Work is optional. The consequences of not working might be significant depending on your situation, but there are places in the world that you are inescapably trapped in an existence less desirable than an American choosing not to work. It's funny to me how often you try to describe how things are wrong or could be better, and the better you imagine is the way things already are.
When the fear of "consequences" is institutionally built into how a society functions, you're talking about coercion.
Everyone in North Korea has freedom of speech. The consequences of saying the wrong thing might be significant depending on your situation..
I'm not really interested in the relative "desirability" or otherwise of various forms of existence. I'm certainly not into pretending that America is an autarky and that the conditions of people outside of America have no relationship whatsoever to the global economic system that supports the comparative wealth of Americans. The fact that an unemployed person person can technically survive in a developed country without starving
provided they are able to consistently satisfy the state-imposed requirements for not starving isn't really the point.
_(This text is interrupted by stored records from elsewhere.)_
Computed values

| crystal | space group | case | method | result |
|---|---|---|---|---|
| ordered Mg0.4Cd0.4Zn0.2Te | I-4m2 | - | DFT-PBEsol | hole effective mass (harmonic mean over directions) 0.270 m_0; modulus of rigidity (Hill average) 14.16 GPa; E_VRH 38.04 GPa; elastic stiffness constant C11 63.82 GPa; elastic stiffness constant C12 23.06 GPa |
| Nb2IrPt5 | I4/mmm | -2% uniaxial strain parallel to [100] | hybrid DFT (HSE06) | average volume per atom 15.2 Å3/atom |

DFT results

Q: What does r2SCAN give for CsHg [R-3m]?
A: The barrier to sliding is 0.09 meV/Å² and the barrier to sliding, at the harder gap if there are two is 0.09 meV/Å².

Task: estimate the r²SCAN+rVV10 result for YCI [C2/m].
Answer: barrier to sliding 0.98 meV/Å² and barrier to sliding, at the harder gap if there are two 0.98 meV/Å²

Task: estimate the r²SCAN+rVV10 result for ZrTe3 [P21/m].
Answer: barrier to sliding 2.39 meV/Å² and barrier to sliding, at the harder gap if there are two 2.39 meV/Å²

Task: estimate the r²SCAN+rVV10 result for Nb2CSe2 [P3m1].
Answer: barrier to sliding 2.17 meV/Å²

DFT results

## hexagonal calcium monophosphide in P$\bar{6}$m2, #187
PET-OMat-S (machine-learned potential) results
ΔH$_f$: -1.07 eV atom⁻¹

## orthorhombic AgCNS, -1% biaxial strain parallel to (001)
hybrid DFT (HSE06) results
theoretical direct gap E$_g$,dir: 3.516 eV

## monoclinic K$_2$GaYO$_4$ in P2/m, #10, in the unit cell of K$_2$GaInO$_4$
DFT (r2SCAN) results
min. optical phonon freq. at Γ (imag. as negative): 107.2 1/cm

## ScSb in P63/mmc
DFT (r2SCAN) results
phonon contribution to the basal-plane electrical resistivity at 300 K: 19.47 uOhm cm
ρ$_{ph}$(300 K) along c: 31.27 uOhm cm
λ$_{ep}$: 0.084
mean free path l$_e$ of conduction electrons at 300 K: 27.23 nm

{"formula": "HfNbC2", "sg": "I4_1/amd, No. 141", "xc": "PET-OMAD-S (machine-learned potential)", "formation enthalpy [eV per atom]": -0.86}
{"formula": "AlAg", "sg": "P3m1, No. 156", "xc": "MACE-MPA-0 (machine-learned potential)", "formation enthalpy [eV per atom]": -0.04}
{"formula": "HfNbC", "sg": "R3m", "xc": "PET-MAD-S 1.6 (machine-learned potential)", "formation enthalpy [eV per atom]": -0.67}
{"formula": "β-cristobalite SiO2", "sg": "I-42d, No. 122", "lab value": "SiO2 (P3221): formation enthalpy = -910.6 kJ/mol, or -3.146 eV/atom (298.15 K, CODATA key value)", "xc": "r2SCAN", "remark": "doubtful: it includes the strain energy of another functional's geometry", "formation enthalpy [eV per atom]": -3.05}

## interstitial H near the interface of amorphous SiO2 on amorphous InGaZnO4 (model 2), 0.9 Å into the amorphous SiO2 from interface 2, bonded to 1 O at charge +1, bonded to 1 Zn at charge -1
r²SCAN results
remark: one site in one model; one charge is only metastable; its depth differs with its charge; the same calculation in HSE06 missed its lab check
transition level above valence band of amorphous InGaZnO4 (+1/0): 4.07 eV
transition level above valence band of amorphous InGaZnO4 (+1/-1): 2.43 eV

## Al on Ga's site with added F near the interface of amorphous Al2O3 on amorphous InGaZnO4, 2.2 Å into the amorphous InGaZnO4 from interface 1
TASK results
remark: one site in one model; a metastable level in HSE06; the glass itself may hold the carrier; the same calculation in HSE06 missed its lab check
transition level above valence band of amorphous InGaZnO4 (+1/0): 0.10 eV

When the neutral Vac(Nb) defect in NbS3TeW in Pm, No. 6 (36-atom host supercell) is calculated with rVV10, the electronic DOS in a window of about ±0.4 eV centered on the Fermi energy is 0.513 states/eV per atom.

We ran LDA on AlCu2Ga2NiSc2Zr in Amm2, No. 38 and found that its electronic DOS in a window of about ±0.4 eV centered on the Fermi energy is 0.700 states/eV per atom.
r2SCAN meta-GGA predicts that the hydrogen interstitial (H_i) in B2Co6Ge (Immm) has a binding energy E_b of one inserted H atom of -0.08 eV, a relaxation volume of one H interstitial of 1.6 Å^3, a change in total cell magnetisation on addition of one hydrogen atom of -0.70 μB and a drop in the cell's total magnetization with one H atom added of 0.70 μB.
r2SCAN meta-GGA predicts that the hydrogen interstitial (H_i) in MoTc2V (Fm-3m) has a binding energy E_b of one inserted H atom of -0.70 eV, a relaxation volume of one H interstitial of 3.1 Å^3 and a change in total cell magnetisation on addition of one hydrogen atom of 0.79 μB.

ALL work is structured coercively. It doesn't really matter if you have a job or not. You are still, almost certainly, getting fucked by people who rely on you being too afraid to quit.
That is what it means to live in a society with a capital monopoly. You work because you have no choice, because capital (a thing without inherent value that can be created on a whim) is scarce, and you don't have enough of it to have a meaningful choice about whether or not you work. The artificial scarcity of capital devalues labour, all labour, to the point of meaninglessness. Meanwhile, the people who do have enough capital to choose whether or not to work, for whom work is a hobby they sometimes play at rather than a necessity of life, take most of the material value of what you produce in the form of more capital. They get richer, you earn enough to stave off poverty (if you're lucky).
If you actually cared about work ethic or the value of labour, you would see this system for the disgusting abomination that it is, but I don't think the value of labour is what really bothers you, is it? It's the idea that we live in a society where everyone gets what they deserve, where the people at the top must be at the top by virtue of some great merit or moral worthiness that marks them out from us wretched sinners struggling to survive. I am sorry to tell you that that is a lie, and the sooner you stop believing that lie the better.